I think it's because you're declaring the type, which is obvious from context, when you could save characters and have the runtime system figure it out for you.
That isn't an issue of static typing, it is an issue of explicit typing. I program in a statically typed language. When I don't feel something warrants a type signature, I simply don't write one. Type signatures are compiler enforced documentation.
In Haskell, for example, you only need type declarations for disambiguation when the information is actually missing from the program. That is, if the program were dynamic, you'd also need to write that down.
For example, the type of:
show . read
is ambiguous, because "read" parses a String into some "Readable" type, and "show" converts a "Showable" type into a String. Which type? It could be anything, so the compile complains it is an ambiguous type.
You could say something like:
(show :: MyType -> String) . read
To resolve the ambiguity.
In a dynamic language, a function like "read" is not possible at all, since it uses static types to determine which type to parse into. So in Python, this would look like:
lambda x: MyType.parse(x).show()
Same information, same DRY violation/non-violation.
Note that in some other cases, where the type can be determined, I can write:
[1, 2, read "3", 4]
Whereas in a dynamic language I'd need:
[1, 2, Int.parse("3"), 4]
So it is actually dynamic typing that violates DRY here.
The notation [x, y, z] denotes a homogeneously-typed list.
So I used it as an example where type inference can figure out the type of an expression from its use, rather than from its intrinsic value.

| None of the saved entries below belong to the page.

Simulation summary

PET-MAD-S 1.6 (machine-learned potential) run on Ir3InAl2 [P4/mmm], (110) surface, 10.5 Å film finished: surface energy γ = 1.94 J m-2
HSE06 run on (100)-oriented Zr2ZnIn surface [#139], 10.8 Å slab (remark: doubtful: it includes the strain energy of another functional's geometry) finished: surface energy γ = 1.55 J m-2
r2SCAN run on Nb3PdS6 [R-3], (11-20) surface, 11.6 Å film finished: surface energy γ = 0.40 J m-2
r2SCAN run on (100)-oriented CaTi2Ir2 surface [#139], 6.3 Å slab finished: surface energy γ = 1.78 J m-2
PBEsol run on (11-20)-oriented alpha-CTa2 surface [#164], 6.2 Å slab finished: surface energy γ = 3.90 J m-2
r2SCAN run on ZnAlAsSe [R3m], (11-20) surface, 6.0 Å film finished: surface energy γ = 0.68 J m-2
r²SCAN+SOC run on (11-20)-oriented Ta4CN3 surface [#187], 5.9 Å slab finished: surface energy γ = 3.20 J m-2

Dynamic types only work based on the intrinsic value, so whenever a statically-typed language can figure out the correct types from context, a dynamically-typed language is going to have to require redundant type hints.
So [1, read "2", 3] is a list of ints, so the read call there is known by type inference to return an int, so the read parser chosen is the parser for ints. In Python, even if you had some value that is required to be an integer, and you wanted to parse a string to that value, you'd need to say: Int.read("1"), which is redundant.
That you don't need a type signature, or any explicit type information at all. Because the compiler already knows it has to be a list of Ints, you can just call read and it knows it has to be converting that string to an int. In a unityped language you still need to supply the information about what type to convert to.
There are different degrees of type inference. Go's `:=` operator and C++'s `auto` keyword use the simplest kind, where the right-hand side must evaluate to a concrete type. More powerful than that are systems that can infer the type of all variables in a function scope depending on how they are used throughout the function (such as Scala and Rust, though Scala's is waaaay more advanced than Rust's afaict), but require functions themselves to always be explictly typed. More powerful still are languages with whole-program type inference such as ML, which can infer even function signatures.
(Please note that I'm very rough on approaches to type inference, corrections to the above are welcomed!)